> **Description of the task**
According to the abstract on non-Hermitian random matrices, what technique is used to find the new analytic results for expectation values of characteristic polynomials?

══ Supplied text

MP 4: Dynamics and Chaotic Behaviour

MP 4.3: Vortrag

Mittwoch, 2. April 2025, 11:50–12:10, ZHG001

Complex symmetric, self-dual, and Ginibre random matrices: Analytical results for three classes of bulk and edge statistics — •Noah Ayguen — Bielefeld University, Bielefeld, Germany

The energy eigenvalues of chaotic quantum systems are expected to follow random matrix statistics, where closed systems relate to Hermitian random matrices while open systems with complex eigenvalues relate to non-Hermitian matrices. The random matrix model depends on the corresponding symmetry class of the physical systems under consideration. Recently, based on numerics, it has been conjectured that among such classes of non-Hermitian random matrices only three different local bulk statistics of complex eigenvalues exist. Motivated by these new insights, we find new analytic results for expectation values of characteristic polynomials, using the technique of Grassmann variables. The simplest representatives of these 3 bulk statistics are the Gaussian ensembles of well-known complex Ginibre matrices, complex symmetric, and complex self-dual random matrices. In the Cartan classification scheme of non-Hermitian random matrices they are labelled as class A, AI^† and AII^†, respectively. (Based on joint work with G. Akemann, M. Kieburg, P. Päßler arXiv:2410.21032)

════
══ Extracted data

O6Sb2Sr [No. 205], Sb/O site exchange, charge: 0
functional: ML-DFT (r2SCAN)
defect formation energy E_form of a closely spaced antisite pair: 9.4 eV

Fm-3m Pb(111) on F-43m ZnS(111)A
functional: ML-r2SCAN+rVV10 with HSE06 band edges
remark: this method failed a lab check
n-SBH: 1.7 eV

cubic erbium antimonide (100) with a tetragonal silver aluminum sulfide (101) overlayer
functional: ML-r2SCAN+rVV10
remark: this method failed a lab check
work per unit area to separate the interface into two free surfaces: 0.8 J m-2

As2Au3Ba4I11Rb3 [No. 1]
functional: ML-r2SCAN and r2SCAN+rVV10
static dielectric constant ε_0: 9

AlNaNbO12P3 [No. 161]
functional: ML-DFT-PBEsol
bulk elastic modulus: 112 GPa

Ge3Li6O20Pd3 [No. 143]
functional: ML-DFT (r2SCAN)
estimated energy gap: 1.1 eV

iridium (001)/indium tantalate (010)
functional: ML-r2SCAN+rVV10 with HSE06 band edges
n-SBH: 2.0 eV

BrSbTe [No. 12], temperature: 300 K
functional: ML-r2SCAN+rVV10
κ_lat without phonon-isotope scattering: 1.3 W/m·K

body-centered cubic niobium, single magnesium impurity atom
functional: ML-DFT (r2SCAN)
solution enthalpy referenced to the pure solute element: 0.7 eV

Zr–La–O glass (24.6 at.% Zr, 10.5 at.% La and 64.9 at.% O)
functional: ML-r2SCAN+rVV10
remark: a learned potential made the glass
E: 116 GPa

MoNNa5O4 [No. 2]
functional: ML-PBEsol+U
electronic dielectric constant: 3.3

Cu2GeMgO4 [No. 162]
functional: ML-DFT (r2SCAN)
average electron effective mass: 0.5 m_0

hexagonal PtSn (10-10) contact to tetragonal calcium molybdate (112)
functional: ML-r2SCAN+rVV10 with HSE06 band edges
remark: this method failed a lab check
n-SBH: 0.6 eV

AgCaSn [No. 62]
functional: ML-r2SCAN, from the Fermi surface
direction-averaged plasma frequency: 3.7 eV

Mg3Al2O5Cl2 (2L)
functional: ML-r2SCAN+rVV10
remark: this method failed a lab check
energy per unit area required to separate the layers: 0.29 J m-2

tetragonal Ga2AsP (100) [zincblende (110)] with a hexagonal AuSn (0001) overlayer
functional: ML-r2SCAN+rVV10
remark: this method failed a lab check
work per unit area to separate the interface into two free surfaces: 1.2 J m-2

════

> **Response to this exercise**
The technique of Grassmann variables.